Chair of the Securities and Exchange Commission, Gary Gensler, testified to the House of Financial Services Committee on January’s market volatility.
In prepared remarks, he noted that while entities such as GameStop, Melvin Capital, Reddit, and Robinhood have garnered a significant amount of attention, the policy issues raised by this winter’s volatility go beyond those companies, rather the events are part of a larger story about the intersection of finance and technology.
“The central question is this: When new technologies come along and change the face of finance , how do we continue to achieve our core public policy goals and ensure that markets work for everyday investors?
“Whenever there are major market events, it’s a good idea to consider what risks they might have placed on the entire financial system, even when the system holds.
“I’d like to highlight a few areas: First, at least one firm didn’t have sufficient liquidity to meet margin calls and had to fundraise within hours to meet $1 billion-plus obligations, and several brokers chose to shut down customer access to trading. While these liquidity challenges faced by brokers didn’t cascade to the rest of the economy, they did, unfortunately, affect many investors’ ability to trade.

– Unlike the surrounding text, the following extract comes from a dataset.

Calculated properties

the argon–cesium neutral-atom pair in isolation (lowest electronic state located, positive if the negative end points away from Cs) was studied in scalar-relativistic r²SCAN, where its electric dipole moment at an internuclear distance of 0.25 Å equals 2.48 D, its electric dipole moment at an internuclear distance of 0.3 Å equals 0.85 D, its electric dipole moment at an internuclear distance of 0.35 Å equals 1.04 D, its electric dipole moment at an internuclear distance of 0.4 Å equals -2.44 D, its electric dipole moment at an internuclear distance of 0.45 Å equals -4.96 D and its electric dipole moment at an internuclear distance of 0.5 Å equals -4.86 D. Sn on the Si site (Sn_Si) in alpha-quartz silicon dioxide (space group #154) (total spin moment of 0 μB in the 0 charge state and 1 μB in the -1 charge state) was studied in HISS (remark: the same atoms are lower as another defect; one vibration describes it poorly; such barriers missed their lab check, and real ones can be far lower), where its classical electron capture barrier at charge 0 from the configuration coordinate diagram equals 0.00 eV and its Marcus barrier height for electron trapping at the defect with charge 0 equals 0.00 eV. The reaction [S]* + Mo(CO)6 → [S]Mo(CO)5* + CO at a full inhibitor layer of hexanethiol (bound by HexSH → C6H13* + S* + ½ H2; 2.6 per nm²) on bare (110) face of molybdenum (at a gas pressure of 10 Pa, in a 1.54 nm² simulation cell) was studied in transition-state theory on rev-vdW-DF2//r²SCAN+rVV10 (remark: not checked against measurements; an unconfirmed saddle; with estimated vibrations), where its lg(k/s⁻¹) for the reaction starting from the adsorbed state, 250 °C equals 1.3. An unsupported nanowire of diameter 0.42 nm with its axis along [100], made of TiSi (titanium monosilicide) (space group #62) (6 atoms per unit cell, composition Ti3Si3) was studied in PBEsol on rescaled r²SCAN geometries (remark: this method missed its lab check on elements' work functions; partly reconstructed from the ideal cut; counted from a Fermi level inside its gap), where its WF equals 4.16 eV. Within RPBE, P segregant at the Σ11 (113)[1-10] STGB in fcc Ir (0.86 nm² per solute atom) (remark: only its sign in r2SCAN was checked against measurements) is found to have a Rice-Wang embrittlement energy per solute atom, signed negative for embrittlers and positive for cohesion enhancers, solute not redistributed after cleavage of -1.87 eV. Si (Fd-3m) with Al on 1.56% of the Si sites (7.7×10²⁰ cm⁻³) (periodic array of neutral dopants, at the undoped r2SCAN lattice) was studied in r2SCAN meta-GGA (remark: not checked against measurements), where its change in the Fermi level's distance below the VBM on including SOC (rigid bands of the undoped host holding as many holes) equals 0.015 eV. Within r²SCAN ΔSCF on r²SCAN+rVV10 geometries, a Si atom (in Cl2Si; bonded to 2 Cl, and to O and Ru of the surface) of reacted SiHCl3 (split into Cl2Si (on O and Ru), H (on Ru) and Cl (on Ru)) on Ru(0001), with a quarter layer of O in hcp hollows (2×2) (coverage 0.99 per nm²) (remark: its lab check passed, but had no case like this; other products may be lower) is found to have a Si 2p3/2 core-level binding energy relative to EF (calibrated against one experimental peak) of 100.65 eV. LaNi2B2C (lanthanum nickel borocarbide) (space group #139) (geometry optimized at the r²SCAN level) was studied in r²SCAN + spin-orbit coupling + Boltzmann transport with a constant relaxation time (remark: the same calculation in r2SCAN missed its lab check on Hall coefficients for a constant mean free path; a component's sign depends on the scattering that is assumed), where its ordinary Hall effect (OHE) coefficient in a weak a-axis magnetic field at 295 K (negative for electrons) equals -0.947 ×10⁻¹⁰ m³/C, its weak-field ordinary Hall constant at 295 K for a c-axis field (positive if hole-like) equals -0.269 ×10⁻¹⁰ m³/C and its ordinary RH at 295 K (low-field limit, directional average, negative if electron-like) equals -0.721 ×10⁻¹⁰ m³/C.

“Second, several hedge funds lost significant money during these events. Though it doesn’t appear to have triggered broader market events, at least one fund had to raise funds rapidly to cover losses. Further, as was publicly reported with the Archegos situation, losses at individual firms can have wider impacts on the banking system.
“Third, issues of concentration, whether among market makers or brokers at the clearinghouse, may increase potential system-wide risks, should any single incumbent with significant size or market share fail,” he said.